■ Work to complete ■
Find the line holding "Q: What does RPBE" in the entries below. Give it again exactly, along with every line after it up to and including the line holding "A: The lattice constant a is 15.839".

■ Entries taken from a collection ■

◇ ◇ ◇ ◇ ◇ ◇ ◇

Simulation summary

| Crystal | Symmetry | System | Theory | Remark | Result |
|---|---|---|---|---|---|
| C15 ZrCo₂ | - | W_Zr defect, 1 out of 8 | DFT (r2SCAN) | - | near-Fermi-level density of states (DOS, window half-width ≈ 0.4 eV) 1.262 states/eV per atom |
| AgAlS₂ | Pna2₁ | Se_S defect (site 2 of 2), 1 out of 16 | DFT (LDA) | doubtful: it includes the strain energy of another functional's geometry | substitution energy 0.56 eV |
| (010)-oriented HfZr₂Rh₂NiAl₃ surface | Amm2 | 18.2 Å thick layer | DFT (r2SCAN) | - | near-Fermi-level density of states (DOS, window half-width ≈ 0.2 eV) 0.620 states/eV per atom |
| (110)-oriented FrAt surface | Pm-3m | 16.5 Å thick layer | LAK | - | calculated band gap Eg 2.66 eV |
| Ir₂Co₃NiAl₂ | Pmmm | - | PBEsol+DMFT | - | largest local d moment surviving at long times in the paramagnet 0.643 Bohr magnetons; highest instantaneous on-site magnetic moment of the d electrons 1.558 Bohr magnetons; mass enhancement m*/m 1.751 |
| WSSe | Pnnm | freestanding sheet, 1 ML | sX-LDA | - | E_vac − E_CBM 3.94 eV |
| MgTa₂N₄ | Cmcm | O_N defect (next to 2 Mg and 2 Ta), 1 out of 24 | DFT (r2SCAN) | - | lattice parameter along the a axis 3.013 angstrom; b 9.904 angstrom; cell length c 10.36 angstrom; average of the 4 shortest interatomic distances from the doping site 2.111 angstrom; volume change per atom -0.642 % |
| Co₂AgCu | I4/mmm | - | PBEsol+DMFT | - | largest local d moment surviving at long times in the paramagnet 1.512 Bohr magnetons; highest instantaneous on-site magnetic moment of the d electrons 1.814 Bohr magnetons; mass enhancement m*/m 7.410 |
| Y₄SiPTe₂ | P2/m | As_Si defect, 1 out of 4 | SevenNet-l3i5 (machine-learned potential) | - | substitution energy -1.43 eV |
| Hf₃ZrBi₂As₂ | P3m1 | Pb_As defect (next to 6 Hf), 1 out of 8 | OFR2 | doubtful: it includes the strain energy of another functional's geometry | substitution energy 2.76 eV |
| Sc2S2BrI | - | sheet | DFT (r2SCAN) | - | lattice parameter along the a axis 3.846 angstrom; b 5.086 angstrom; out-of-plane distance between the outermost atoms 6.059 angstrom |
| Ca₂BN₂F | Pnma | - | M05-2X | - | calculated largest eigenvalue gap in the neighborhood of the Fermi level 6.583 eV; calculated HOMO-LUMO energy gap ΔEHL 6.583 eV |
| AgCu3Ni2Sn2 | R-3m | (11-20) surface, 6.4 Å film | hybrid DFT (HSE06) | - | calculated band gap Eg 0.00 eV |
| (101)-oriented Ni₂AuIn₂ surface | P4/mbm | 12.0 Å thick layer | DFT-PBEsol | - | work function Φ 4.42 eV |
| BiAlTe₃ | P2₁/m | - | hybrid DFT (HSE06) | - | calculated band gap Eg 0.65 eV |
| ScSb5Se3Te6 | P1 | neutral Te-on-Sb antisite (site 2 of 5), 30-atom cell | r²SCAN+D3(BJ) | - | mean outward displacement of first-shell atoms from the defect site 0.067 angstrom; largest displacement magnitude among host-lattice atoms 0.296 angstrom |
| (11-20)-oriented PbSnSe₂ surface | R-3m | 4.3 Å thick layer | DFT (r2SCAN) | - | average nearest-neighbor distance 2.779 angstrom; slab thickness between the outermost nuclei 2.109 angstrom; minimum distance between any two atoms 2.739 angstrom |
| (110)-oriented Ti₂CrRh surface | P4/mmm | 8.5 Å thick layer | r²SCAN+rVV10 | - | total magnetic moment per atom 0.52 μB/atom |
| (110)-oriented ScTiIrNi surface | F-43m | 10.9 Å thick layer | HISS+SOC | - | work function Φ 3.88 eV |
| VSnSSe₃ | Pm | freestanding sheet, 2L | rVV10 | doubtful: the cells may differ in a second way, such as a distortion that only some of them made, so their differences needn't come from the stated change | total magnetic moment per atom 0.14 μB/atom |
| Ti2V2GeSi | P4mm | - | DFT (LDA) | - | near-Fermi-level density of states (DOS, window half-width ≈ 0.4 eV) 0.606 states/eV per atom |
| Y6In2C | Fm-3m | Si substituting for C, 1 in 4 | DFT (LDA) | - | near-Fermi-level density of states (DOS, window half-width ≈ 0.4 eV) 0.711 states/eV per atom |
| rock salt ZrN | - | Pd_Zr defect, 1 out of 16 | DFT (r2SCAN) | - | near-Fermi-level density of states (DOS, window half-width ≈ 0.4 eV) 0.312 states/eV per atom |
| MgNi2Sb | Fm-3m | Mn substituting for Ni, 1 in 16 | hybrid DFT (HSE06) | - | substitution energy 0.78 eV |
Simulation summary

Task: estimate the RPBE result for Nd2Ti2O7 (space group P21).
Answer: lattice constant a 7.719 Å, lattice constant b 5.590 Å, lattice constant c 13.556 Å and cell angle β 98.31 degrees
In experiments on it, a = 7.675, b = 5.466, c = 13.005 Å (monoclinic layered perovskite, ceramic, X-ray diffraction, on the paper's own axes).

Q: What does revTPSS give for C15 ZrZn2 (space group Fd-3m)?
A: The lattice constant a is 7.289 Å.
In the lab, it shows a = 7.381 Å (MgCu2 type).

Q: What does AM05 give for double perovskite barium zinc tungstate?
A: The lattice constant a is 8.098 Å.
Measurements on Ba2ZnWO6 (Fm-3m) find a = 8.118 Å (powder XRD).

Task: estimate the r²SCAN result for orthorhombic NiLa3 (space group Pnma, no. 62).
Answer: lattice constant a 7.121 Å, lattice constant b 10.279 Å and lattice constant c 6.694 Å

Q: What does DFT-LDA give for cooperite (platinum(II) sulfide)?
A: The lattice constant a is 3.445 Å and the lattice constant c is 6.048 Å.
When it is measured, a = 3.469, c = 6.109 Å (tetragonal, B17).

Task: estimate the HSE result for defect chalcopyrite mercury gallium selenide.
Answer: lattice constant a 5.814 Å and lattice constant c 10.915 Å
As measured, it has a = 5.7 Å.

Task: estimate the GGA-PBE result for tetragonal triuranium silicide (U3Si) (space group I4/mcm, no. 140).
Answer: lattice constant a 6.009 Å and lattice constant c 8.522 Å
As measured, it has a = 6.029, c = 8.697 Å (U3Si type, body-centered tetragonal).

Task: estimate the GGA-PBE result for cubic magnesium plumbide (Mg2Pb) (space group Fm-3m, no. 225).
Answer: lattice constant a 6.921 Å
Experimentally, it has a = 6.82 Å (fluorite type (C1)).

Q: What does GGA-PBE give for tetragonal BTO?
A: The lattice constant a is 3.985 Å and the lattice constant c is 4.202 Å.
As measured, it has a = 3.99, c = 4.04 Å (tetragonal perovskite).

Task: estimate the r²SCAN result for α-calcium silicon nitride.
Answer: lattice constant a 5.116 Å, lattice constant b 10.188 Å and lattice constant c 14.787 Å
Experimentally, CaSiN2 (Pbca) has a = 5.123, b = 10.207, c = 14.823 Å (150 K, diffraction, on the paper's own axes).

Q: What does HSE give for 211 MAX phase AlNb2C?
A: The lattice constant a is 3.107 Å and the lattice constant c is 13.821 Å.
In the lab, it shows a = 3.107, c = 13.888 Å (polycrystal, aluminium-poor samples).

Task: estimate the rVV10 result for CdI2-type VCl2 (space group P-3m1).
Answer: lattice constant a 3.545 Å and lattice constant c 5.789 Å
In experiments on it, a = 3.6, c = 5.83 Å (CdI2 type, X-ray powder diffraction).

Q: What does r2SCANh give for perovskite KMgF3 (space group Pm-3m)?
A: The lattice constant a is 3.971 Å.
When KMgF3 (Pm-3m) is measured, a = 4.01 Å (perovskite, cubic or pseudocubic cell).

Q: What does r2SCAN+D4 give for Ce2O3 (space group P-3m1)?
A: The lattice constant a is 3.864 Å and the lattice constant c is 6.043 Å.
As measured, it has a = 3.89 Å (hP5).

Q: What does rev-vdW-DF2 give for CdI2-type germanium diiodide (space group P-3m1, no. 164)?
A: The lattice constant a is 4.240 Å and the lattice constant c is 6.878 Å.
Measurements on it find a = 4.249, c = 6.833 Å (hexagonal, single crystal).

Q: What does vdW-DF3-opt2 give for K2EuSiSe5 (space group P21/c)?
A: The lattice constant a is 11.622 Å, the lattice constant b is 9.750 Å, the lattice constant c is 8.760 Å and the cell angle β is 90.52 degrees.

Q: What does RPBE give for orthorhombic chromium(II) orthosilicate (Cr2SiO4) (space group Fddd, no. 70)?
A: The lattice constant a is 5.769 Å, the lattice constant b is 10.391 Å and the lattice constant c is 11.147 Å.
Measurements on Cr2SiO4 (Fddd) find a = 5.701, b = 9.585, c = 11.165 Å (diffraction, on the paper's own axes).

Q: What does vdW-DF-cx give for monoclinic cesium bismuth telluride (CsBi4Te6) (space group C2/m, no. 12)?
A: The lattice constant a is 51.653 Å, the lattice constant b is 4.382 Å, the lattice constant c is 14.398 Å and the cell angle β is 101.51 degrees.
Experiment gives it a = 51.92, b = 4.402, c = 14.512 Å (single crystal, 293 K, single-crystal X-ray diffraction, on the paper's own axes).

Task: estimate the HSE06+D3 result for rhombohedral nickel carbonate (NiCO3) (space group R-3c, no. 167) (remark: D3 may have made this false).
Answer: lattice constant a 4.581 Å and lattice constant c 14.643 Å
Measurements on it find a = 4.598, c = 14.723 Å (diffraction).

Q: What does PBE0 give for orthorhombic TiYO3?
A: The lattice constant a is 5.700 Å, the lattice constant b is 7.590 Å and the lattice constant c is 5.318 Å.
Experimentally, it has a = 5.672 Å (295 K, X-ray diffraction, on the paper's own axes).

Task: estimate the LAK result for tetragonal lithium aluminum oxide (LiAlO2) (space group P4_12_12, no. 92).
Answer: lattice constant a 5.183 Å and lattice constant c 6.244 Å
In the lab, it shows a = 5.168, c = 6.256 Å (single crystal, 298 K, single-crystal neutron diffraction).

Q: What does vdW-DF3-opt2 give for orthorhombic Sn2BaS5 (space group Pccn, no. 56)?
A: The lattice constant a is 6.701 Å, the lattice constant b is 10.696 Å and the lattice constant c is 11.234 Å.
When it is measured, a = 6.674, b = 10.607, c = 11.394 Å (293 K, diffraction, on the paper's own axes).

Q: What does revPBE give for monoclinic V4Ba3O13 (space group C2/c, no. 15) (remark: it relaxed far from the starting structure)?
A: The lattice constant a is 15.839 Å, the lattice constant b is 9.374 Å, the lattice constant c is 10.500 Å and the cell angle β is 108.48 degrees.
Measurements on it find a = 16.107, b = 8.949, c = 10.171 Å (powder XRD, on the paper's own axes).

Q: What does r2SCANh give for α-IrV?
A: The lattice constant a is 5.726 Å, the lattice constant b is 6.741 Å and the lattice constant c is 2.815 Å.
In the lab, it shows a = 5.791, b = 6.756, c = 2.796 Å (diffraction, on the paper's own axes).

◇ ◇ ◇ ◇ ◇ ◇ ◇

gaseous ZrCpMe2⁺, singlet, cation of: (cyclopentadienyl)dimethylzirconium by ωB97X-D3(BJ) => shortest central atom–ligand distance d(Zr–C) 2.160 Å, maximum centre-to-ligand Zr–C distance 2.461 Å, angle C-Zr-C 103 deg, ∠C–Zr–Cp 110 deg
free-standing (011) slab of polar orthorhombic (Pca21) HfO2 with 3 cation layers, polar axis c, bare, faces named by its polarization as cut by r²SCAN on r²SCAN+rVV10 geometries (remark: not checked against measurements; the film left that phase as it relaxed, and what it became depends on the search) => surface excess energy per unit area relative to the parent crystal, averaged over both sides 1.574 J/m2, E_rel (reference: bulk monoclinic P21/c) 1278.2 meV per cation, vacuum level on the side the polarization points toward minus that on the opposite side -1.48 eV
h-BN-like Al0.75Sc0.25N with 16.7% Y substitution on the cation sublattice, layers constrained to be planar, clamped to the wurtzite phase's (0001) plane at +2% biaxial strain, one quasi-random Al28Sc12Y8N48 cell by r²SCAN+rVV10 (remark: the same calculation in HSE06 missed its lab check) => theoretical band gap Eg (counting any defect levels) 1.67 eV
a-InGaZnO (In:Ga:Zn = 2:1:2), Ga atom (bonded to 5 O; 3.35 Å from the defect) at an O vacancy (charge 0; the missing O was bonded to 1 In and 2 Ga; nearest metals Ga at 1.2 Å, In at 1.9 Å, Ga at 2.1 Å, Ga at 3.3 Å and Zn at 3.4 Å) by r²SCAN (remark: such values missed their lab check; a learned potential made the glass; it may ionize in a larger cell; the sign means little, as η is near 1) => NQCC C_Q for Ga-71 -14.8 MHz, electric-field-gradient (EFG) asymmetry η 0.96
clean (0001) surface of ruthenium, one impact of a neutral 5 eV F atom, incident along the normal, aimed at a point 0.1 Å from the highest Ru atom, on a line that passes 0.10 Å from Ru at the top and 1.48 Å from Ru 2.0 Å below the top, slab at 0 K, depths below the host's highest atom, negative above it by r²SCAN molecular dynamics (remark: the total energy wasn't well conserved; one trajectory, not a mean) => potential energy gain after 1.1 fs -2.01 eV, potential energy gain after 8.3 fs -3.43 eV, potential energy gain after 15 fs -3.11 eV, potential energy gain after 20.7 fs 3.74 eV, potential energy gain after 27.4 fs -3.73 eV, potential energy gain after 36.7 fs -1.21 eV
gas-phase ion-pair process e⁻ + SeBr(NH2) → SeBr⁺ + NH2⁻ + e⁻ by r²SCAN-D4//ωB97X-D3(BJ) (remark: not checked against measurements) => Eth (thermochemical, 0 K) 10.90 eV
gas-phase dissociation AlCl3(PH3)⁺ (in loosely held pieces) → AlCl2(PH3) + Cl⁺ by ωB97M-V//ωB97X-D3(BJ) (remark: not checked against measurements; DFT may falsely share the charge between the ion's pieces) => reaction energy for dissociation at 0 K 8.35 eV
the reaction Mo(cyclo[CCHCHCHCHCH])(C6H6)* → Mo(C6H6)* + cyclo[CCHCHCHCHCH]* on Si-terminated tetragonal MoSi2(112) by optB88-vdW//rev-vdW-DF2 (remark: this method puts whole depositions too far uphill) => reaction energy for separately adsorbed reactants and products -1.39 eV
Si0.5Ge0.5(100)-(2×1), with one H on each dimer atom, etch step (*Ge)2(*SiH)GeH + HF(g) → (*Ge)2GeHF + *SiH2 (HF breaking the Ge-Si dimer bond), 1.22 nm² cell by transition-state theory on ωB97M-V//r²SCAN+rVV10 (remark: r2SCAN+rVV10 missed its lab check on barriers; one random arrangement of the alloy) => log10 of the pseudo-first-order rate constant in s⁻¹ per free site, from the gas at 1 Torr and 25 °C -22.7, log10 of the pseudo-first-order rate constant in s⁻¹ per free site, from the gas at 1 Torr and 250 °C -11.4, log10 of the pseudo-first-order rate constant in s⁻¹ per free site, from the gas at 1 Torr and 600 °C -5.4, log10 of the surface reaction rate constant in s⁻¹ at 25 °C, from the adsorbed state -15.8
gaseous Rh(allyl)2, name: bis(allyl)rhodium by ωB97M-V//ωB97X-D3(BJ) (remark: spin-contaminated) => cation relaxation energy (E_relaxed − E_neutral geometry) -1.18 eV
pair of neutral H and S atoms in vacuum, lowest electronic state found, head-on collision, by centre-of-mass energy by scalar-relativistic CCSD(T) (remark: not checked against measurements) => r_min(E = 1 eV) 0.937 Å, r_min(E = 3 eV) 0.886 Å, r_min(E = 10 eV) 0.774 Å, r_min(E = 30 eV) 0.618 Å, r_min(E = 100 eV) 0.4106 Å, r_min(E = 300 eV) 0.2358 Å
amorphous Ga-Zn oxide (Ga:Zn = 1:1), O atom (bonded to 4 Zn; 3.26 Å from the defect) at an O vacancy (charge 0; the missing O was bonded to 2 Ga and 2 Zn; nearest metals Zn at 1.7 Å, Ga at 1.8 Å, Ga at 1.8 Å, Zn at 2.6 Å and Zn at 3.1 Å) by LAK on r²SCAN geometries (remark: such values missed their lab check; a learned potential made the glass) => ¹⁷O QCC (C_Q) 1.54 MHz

◇ ◇ ◇ ◇ ◇ ◇ ◇

■ Final answer ■
Q: What does RPBE give for orthorhombic chromium(II) orthosilicate (Cr2SiO4) (space group Fddd, no. 70)?
A: The lattice constant a is 5.769 Å, the lattice constant b is 10.391 Å and the lattice constant c is 11.147 Å.
Measurements on Cr2SiO4 (Fddd) find a = 5.701, b = 9.585, c = 11.165 Å (diffraction, on the paper's own axes).

Q: What does vdW-DF-cx give for monoclinic cesium bismuth telluride (CsBi4Te6) (space group C2/m, no. 12)?
A: The lattice constant a is 51.653 Å, the lattice constant b is 4.382 Å, the lattice constant c is 14.398 Å and the cell angle β is 101.51 degrees.
Experiment gives it a = 51.92, b = 4.402, c = 14.512 Å (single crystal, 293 K, single-crystal X-ray diffraction, on the paper's own axes).

Task: estimate the HSE06+D3 result for rhombohedral nickel carbonate (NiCO3) (space group R-3c, no. 167) (remark: D3 may have made this false).
Answer: lattice constant a 4.581 Å and lattice constant c 14.643 Å
Measurements on it find a = 4.598, c = 14.723 Å (diffraction).

Q: What does PBE0 give for orthorhombic TiYO3?
A: The lattice constant a is 5.700 Å, the lattice constant b is 7.590 Å and the lattice constant c is 5.318 Å.
Experimentally, it has a = 5.672 Å (295 K, X-ray diffraction, on the paper's own axes).

Task: estimate the LAK result for tetragonal lithium aluminum oxide (LiAlO2) (space group P4_12_12, no. 92).
Answer: lattice constant a 5.183 Å and lattice constant c 6.244 Å
In the lab, it shows a = 5.168, c = 6.256 Å (single crystal, 298 K, single-crystal neutron diffraction).

Q: What does vdW-DF3-opt2 give for orthorhombic Sn2BaS5 (space group Pccn, no. 56)?
A: The lattice constant a is 6.701 Å, the lattice constant b is 10.696 Å and the lattice constant c is 11.234 Å.
When it is measured, a = 6.674, b = 10.607, c = 11.394 Å (293 K, diffraction, on the paper's own axes).

Q: What does revPBE give for monoclinic V4Ba3O13 (space group C2/c, no. 15) (remark: it relaxed far from the starting structure)?
A: The lattice constant a is 15.839 Å, the lattice constant b is 9.374 Å, the lattice constant c is 10.500 Å and the cell angle β is 108.48 degrees.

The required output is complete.